Accounts opened in 2011 have newly cleared the 15-year threshold in 2026. If your 529 was opened between 2009 and 2011 and the beneficiary is now working, 2026 may be the right time to begin the rollover sequence.

Step-by-step execution

  1. Verify the 529's account opening date. Log in to your 529 plan portal or call the plan administrator and confirm the original account opening date. The plan statement may show the date, but the administrator's records are authoritative.
  2. Calculate your eligible rollover amount. Determine how much of the balance was contributed more than 5 years ago. Most plan administrators can provide this breakdown. The amount eligible is: total balance − (contributions made in last 5 years) − (earnings attributable to those contributions). Your maximum rollover over any number of years is $35,000 lifetime.
  3. Confirm the beneficiary has earned income. The beneficiary needs W-2 wages, 1099 self-employment income, or other earned income equal to or greater than the planned rollover amount for the year.
  4. Open a Roth IRA in the beneficiary's name if one doesn't exist. Fidelity, Vanguard, and Schwab all allow online Roth IRA account opening with no initial deposit. The Roth IRA can be at a different institution than the 529 — the transfer will still be direct trustee-to-trustee.
  5. Contact the 529 plan administrator. Request a "529-to-Roth IRA direct rollover" or "SECURE 2.0 Section 126 rollover." Provide the receiving Roth IRA account number and custodian details. Confirm they will issue the check or electronic transfer directly to the Roth IRA custodian — not to the beneficiary (which would make it an indirect rollover and potentially trigger the once-per-year IRA rollover rule).
  6. Confirm the receiving Roth IRA custodian will accept the deposit. Call or message the Roth IRA custodian and tell them to expect an incoming 529-to-Roth rollover contribution. They'll code it as a rollover contribution on Form 5498, which you'll receive the following spring.
  7. File correctly at tax time. The 529 plan will issue a Form 1099-Q showing the distribution. The Roth IRA custodian will issue a Form 5498 showing a rollover contribution.
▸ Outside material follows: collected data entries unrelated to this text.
[PET-MAD-S 1.6+D3(BJ) (machine-learned potential)] CO₂-III, +0.75% biaxial strain in the (010) plane: lowest optical-branch frequency at the BZ center (negative for an imaginary mode) = 55.67 cm-1
[PET-OMat-S (machine-learned potential)] orthorhombic BaCuPb₂ (Cmcm): lowest optical-branch frequency at the BZ center (negative for an imaginary mode) = 18.49 cm-1
[PET-MAD-S 1.6 (machine-learned potential)] tetragonal AuLi₈ (I4/mmm): lowest optical-branch frequency at the BZ center (negative for an imaginary mode) = 108.1 cm-1
[SevenNet-l3i5 (machine-learned potential)] monoclinic FeVO₄ (C2/m) (remark: not the ground state): lowest optical-branch frequency at the BZ center (negative for an imaginary mode) = -82.10 cm-1
[DFT (PBEsol)] rhombohedral ordered Ge₁.₅Si₁.₅N₄ (R3), +0.75% biaxial strain in the (0001) plane: lowest optical-branch frequency at the BZ center (negative for an imaginary mode) = 172.0 cm-1, average high-frequency dielectric constant = 5.224, orientationally averaged refractive index in the long-wavelength limit = 2.286, extraordinary minus ordinary refractive index = -0.002
[DFT (PBEsol)] hexagonal VPdS₂ (P-6m2): lowest optical-branch frequency at the BZ center (negative for an imaginary mode) = 105.3 cm-1
[r2SCAN meta-GGA] 2H-LiTaSe2 (P63/mmc): lowest optical-branch frequency at the BZ center (negative for an imaginary mode) = 39.21 cm-1
[PET-MAD-S 1.6 (machine-learned potential)] orthorhombic BaGeBi₂ (Cmcm) (remark: doubtful: it relaxed to a cell whose proportions differ from the given one's by over 8%): lowest optical-branch frequency at the BZ center (negative for an imaginary mode) = -42.70 cm-1
[PET-OMat-S (machine-learned potential)] monoclinic Co₄In₃Sn₃ (P2/c): lowest optical-branch frequency at the BZ center (negative for an imaginary mode) = 49.86 cm-1
[rVV10] NiTa2Se6 (C2/m): lowest optical-branch frequency at the BZ center (negative for an imaginary mode) = 49.13 cm-1
[rVV10] monoclinic CBr₄, at 4 GPa: lowest optical-branch frequency at the BZ center (negative for an imaginary mode) = 23.49 cm-1
[DFT (PBEsol)] orthorhombic Sr₄Al₅Sn (Amm2): lowest optical-branch frequency at the BZ center (negative for an imaginary mode) = 52.99 cm-1
[PET-OMat-S (machine-learned potential)] LaY4 (I4/m): lowest optical-branch frequency at the BZ center (negative for an imaginary mode) = 66.44 cm-1
[MACE-MPA-0 (machine-learned potential)] trigonal Sr₂In₆Ge (P-3m1): lowest optical-branch frequency at the BZ center (negative for an imaginary mode) = 16.01 cm-1
[PET-OMat-S (machine-learned potential)] AlB2-type CrB₂ (P6/mmm), +1.5% biaxial strain in the (0001) plane: lowest optical-branch frequency at the BZ center (negative for an imaginary mode) = 389.6 cm-1
[SevenNet-l3i5 (machine-learned potential)] tetragonal Ir₃Pd₅ (P4/mmm): lowest optical-branch frequency at the BZ center (negative for an imaginary mode) = 42.57 cm-1
[PET-OMat-S (machine-learned potential)] Ti4AlN4 (I4/m): lowest optical-branch frequency at the BZ center (negative for an imaginary mode) = 212.7 cm-1
[MACE-MPA-0 (machine-learned potential)] rhombohedral InGa₆N₇ (R3m): lowest optical-branch frequency at the BZ center (negative for an imaginary mode) = 53.85 cm-1
[DFT (PBEsol)] monoclinic Sc₃SbO₃ (C2/m): lowest optical-branch frequency at the BZ center (negative for an imaginary mode) = 77.02 cm-1
[PET-OMat-S+D3(BJ) (machine-learned potential)] InGaCl6 (C2): lowest optical-branch frequency at the BZ center (negative for an imaginary mode) = 66.86 cm-1
[r2SCAN meta-GGA] rhombohedral La₄Tl₃ (R-3): lowest optical-branch frequency at the BZ center (negative for an imaginary mode) = -50.60 cm-1
[SevenNet-l3i5 (machine-learned potential)] rhombohedral LaLuAl₂O₆ (R32): lowest optical-branch frequency at the BZ center (negative for an imaginary mode) = -120.9 cm-1
[PET-OMat-S (machine-learned potential)] orthorhombic La₃Ni₂Ge₂ (Immm): lowest optical-branch frequency at the BZ center (negative for an imaginary mode) = 45.01 cm-1
[EAM (force field)] trigonal TiAgAl₃ (P3m1): lowest optical-branch frequency at the BZ center (negative for an imaginary mode) = 67.73 cm-1
[r2SCAN meta-GGA] CuCo (Pmma): lowest optical-branch frequency at the BZ center (negative for an imaginary mode) = 60.41 cm-1
[SevenNet-l3i5 (machine-learned potential)] trigonal AcCuTeO₆ (P312): lowest optical-branch frequency at the BZ center (negative for an imaginary mode) = 96.50 cm-1
[SevenNet-l3i5+D3(BJ) (machine-learned potential)] trigonal HfS₂O₆ (P-3m1): lowest optical-branch frequency at the BZ center (negative for an imaginary mode) = -56.99 cm-1
[DFT (PBEsol)] tetragonal Mn₂IrZn₂PtAl₂ (P-4m2): lowest optical-branch frequency at the BZ center (negative for an imaginary mode) = -55.67 cm-1
[DFT (PBEsol)] rhombohedral InGa₃Al₃P₇ (R3m): lowest optical-branch frequency at the BZ center (negative for an imaginary mode) = 41.36 cm-1
[DFT (PBEsol)] Ca5Ag4Al (P4/mmm): lowest optical-branch frequency at the BZ center (negative for an imaginary mode) = 44.06 cm-1
[rVV10] monoclinic C₁₀H₁₀Cl₄N₂Pt (C2/m), at 6 GPa: lowest optical-branch frequency at the BZ center (negative for an imaginary mode) = 72.40 cm-1
[MACE-MPA-0 (machine-learned potential)] orthorhombic Ta₅Mo₃N₈ (Amm2): lowest optical-branch frequency at the BZ center (negative for an imaginary mode) = -62.88 cm-1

Report the Form 1099-Q information on your return and confirm Form 8606 is not required (because this is a rollover contribution, not a conversion). The IRS instructions for Form 1099-Q cover the Section 126 rollover exclusion. Keep records of the 529 account opening date and the contribution history showing the 5-year test.

7 common mistakes

  1. Starting before the 529 reaches 15 years. The IRS is unambiguous: the 15-year rule is a hard cutoff, not a "substantially similar" test. Rolling over from a 14-year-old account makes the entire distribution non-qualified — ordinary income tax plus the 10% penalty on earnings.
  2. Including contributions from the last 5 years. If any portion of the rolled amount came from contributions (or earnings on those contributions) made within 5 years of the rollover, that portion is non-qualified. Keep a record of contribution dates and amounts going back 5+ years. Some 529 plan portals provide this history automatically.
  3. Exceeding the annual Roth IRA contribution limit. If the beneficiary also made a direct Roth IRA contribution (or other rollover treated as a contribution) in the same year, the combined total cannot exceed $7,500 (under 50) or $8,600 (50+) for 2026. Overcontributions are subject to a 6% excise tax per year until corrected.
  4. Rolling to the wrong person's Roth IRA. A parent who owns the 529 cannot receive the rollover in their own Roth IRA. The funds must go to the beneficiary's Roth IRA. If the parent rolls to their own IRA, it's a non-qualified distribution of the 529 and an excess IRA contribution on their end — a double penalty.
  5. Taking an indirect distribution. If the 529 plan issues a check to the beneficiary personally and the beneficiary deposits it in the Roth IRA themselves, that may be treated as an indirect rollover. The once-per-year IRA rollover rule (Announcement 2014-15) could be triggered, and you lose the tax-free treatment if the deposit is made more than 60 days later. Always request a direct trustee-to-trustee transfer.
  6. Ignoring the beneficiary change question. Changing the 529's designated beneficiary — even to a sibling or other family member — may reset the 15-year clock to the date of the beneficiary change. Until the IRS issues clear guidance, avoid beneficiary changes in the years leading up to a planned 529-to-Roth rollover.
  7. Counting the 529-to-Roth rollover as a new Roth IRA "contribution" that triggers the backdoor Roth pro-rata problem. It does not. The 529 rollover is a Roth IRA contribution — not a traditional IRA contribution — so it does not create traditional IRA basis and does not interact with the pro-rata rule for backdoor Roth users. A high earner can use both the backdoor Roth and the 529-to-Roth rollover in the same year as long as the combined Roth IRA contribution (direct + 529 rollover) does not exceed the annual limit.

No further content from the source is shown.